▶ What the task requires
Use the text on top performing Fundraising Directors to answer these questions.
1. By what other title is the Fundraising Director known in some countries?
2. How many key characteristics does the text say it offers for recognizing the best Fundraising Directors?
3. For which blog did Tony Elischer write the last post that is quoted?

▶ Text block
=====

10 Key Characteristics of Top Performing Fundraising Directors
Fundraising Directors are crucial for success. This incredible mastermind, known as Head of Fundraising in some countries, is in control of a massive budget and responsible for providing the organisation with the resources to do what it is supposed to. If you know how complex fundraising management is, you also know the sheer power of the Fundraising Director. (S)he controls information, makes everyday decisions, prioritises activities, inspires the team and sets the overall direction. At least, that’s what they should…
So what is the leadership performance you should expect from the ideal Fundraising Director? Here are 10 key characteristics that you can use to recognise the best Fundraising Directors. Use this list for future job interviews so you know what you are looking for!
1. Innovate and Constantly Change
The late Tony Elischer, fundraising legend and futurologist, was all about innovation and breaking with the status quo. In his last blog post for 101fundraising he described it perfectly:
“One of my long term mantras has been to use windows, not mirrors, a simple way of reminding myself that truly to move forward, be in line with the market place and to have any hope of innovating, you have to focus on the outside world and not the internal world of an organisation.”

=====

▶ Data excerpt
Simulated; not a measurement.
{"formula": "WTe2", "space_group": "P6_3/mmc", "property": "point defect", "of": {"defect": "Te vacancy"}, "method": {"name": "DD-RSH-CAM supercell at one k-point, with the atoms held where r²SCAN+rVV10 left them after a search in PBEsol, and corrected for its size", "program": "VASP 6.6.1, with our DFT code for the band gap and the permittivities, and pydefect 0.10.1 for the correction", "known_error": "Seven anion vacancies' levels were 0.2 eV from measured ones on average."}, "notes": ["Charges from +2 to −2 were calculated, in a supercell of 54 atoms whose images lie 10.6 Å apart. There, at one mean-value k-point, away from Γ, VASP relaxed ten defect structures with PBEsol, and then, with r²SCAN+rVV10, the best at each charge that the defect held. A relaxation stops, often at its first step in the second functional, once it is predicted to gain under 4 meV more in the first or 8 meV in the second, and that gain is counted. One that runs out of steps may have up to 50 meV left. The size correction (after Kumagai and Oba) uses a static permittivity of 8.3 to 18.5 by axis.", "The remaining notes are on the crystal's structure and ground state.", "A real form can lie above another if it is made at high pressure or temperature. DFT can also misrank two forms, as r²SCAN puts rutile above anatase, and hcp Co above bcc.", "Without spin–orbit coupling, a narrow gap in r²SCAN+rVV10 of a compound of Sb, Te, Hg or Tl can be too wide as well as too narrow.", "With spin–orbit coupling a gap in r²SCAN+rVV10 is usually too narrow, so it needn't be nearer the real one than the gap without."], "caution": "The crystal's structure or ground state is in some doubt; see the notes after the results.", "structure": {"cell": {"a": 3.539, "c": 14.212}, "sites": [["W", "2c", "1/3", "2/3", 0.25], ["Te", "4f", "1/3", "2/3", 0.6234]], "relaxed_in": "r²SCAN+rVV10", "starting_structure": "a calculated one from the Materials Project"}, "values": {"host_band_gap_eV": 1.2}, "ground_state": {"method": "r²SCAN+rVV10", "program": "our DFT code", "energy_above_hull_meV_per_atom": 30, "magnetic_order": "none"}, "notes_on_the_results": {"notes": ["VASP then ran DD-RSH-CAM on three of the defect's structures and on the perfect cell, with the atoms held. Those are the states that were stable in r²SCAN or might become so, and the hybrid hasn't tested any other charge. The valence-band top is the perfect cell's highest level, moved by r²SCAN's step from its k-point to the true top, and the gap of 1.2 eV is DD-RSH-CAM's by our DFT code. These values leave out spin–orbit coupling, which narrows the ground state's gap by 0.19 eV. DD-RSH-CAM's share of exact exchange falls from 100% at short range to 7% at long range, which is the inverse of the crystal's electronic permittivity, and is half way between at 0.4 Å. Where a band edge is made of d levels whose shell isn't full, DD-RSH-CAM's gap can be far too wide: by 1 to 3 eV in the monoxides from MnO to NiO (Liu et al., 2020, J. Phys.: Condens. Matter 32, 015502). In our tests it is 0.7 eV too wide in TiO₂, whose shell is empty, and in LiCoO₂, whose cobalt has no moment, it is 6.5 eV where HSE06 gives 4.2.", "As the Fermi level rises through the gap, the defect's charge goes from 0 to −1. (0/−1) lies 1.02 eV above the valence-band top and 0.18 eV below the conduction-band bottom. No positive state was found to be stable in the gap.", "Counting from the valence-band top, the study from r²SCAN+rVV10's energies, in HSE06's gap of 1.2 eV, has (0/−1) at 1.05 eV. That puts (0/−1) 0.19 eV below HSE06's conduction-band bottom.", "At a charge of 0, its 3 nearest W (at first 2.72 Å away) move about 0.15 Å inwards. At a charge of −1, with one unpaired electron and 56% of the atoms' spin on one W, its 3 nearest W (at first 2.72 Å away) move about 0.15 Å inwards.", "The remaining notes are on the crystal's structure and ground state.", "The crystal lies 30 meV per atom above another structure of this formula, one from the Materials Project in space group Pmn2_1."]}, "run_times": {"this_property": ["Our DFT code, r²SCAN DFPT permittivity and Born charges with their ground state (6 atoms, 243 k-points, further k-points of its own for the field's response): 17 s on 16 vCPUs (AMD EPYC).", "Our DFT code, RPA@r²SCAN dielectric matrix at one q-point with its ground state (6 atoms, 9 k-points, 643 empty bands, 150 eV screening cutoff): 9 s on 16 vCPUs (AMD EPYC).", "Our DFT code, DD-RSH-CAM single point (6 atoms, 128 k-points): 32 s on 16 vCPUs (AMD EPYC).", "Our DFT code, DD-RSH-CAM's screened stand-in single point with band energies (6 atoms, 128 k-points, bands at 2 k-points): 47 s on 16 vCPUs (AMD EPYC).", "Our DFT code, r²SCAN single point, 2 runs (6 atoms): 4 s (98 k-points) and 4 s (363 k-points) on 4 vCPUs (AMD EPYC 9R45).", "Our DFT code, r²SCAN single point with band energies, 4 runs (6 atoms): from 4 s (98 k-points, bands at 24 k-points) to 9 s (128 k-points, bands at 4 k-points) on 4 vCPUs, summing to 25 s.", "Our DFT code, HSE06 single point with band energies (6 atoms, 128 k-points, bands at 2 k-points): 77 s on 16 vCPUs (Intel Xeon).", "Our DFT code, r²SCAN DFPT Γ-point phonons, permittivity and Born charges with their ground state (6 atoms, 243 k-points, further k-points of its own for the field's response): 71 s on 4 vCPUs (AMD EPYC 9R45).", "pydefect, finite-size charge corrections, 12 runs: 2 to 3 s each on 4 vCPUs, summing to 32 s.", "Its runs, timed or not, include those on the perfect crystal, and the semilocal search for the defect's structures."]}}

=====

▶ Response to the task
1. Head of Fundraising
2. 10
3. 101fundraising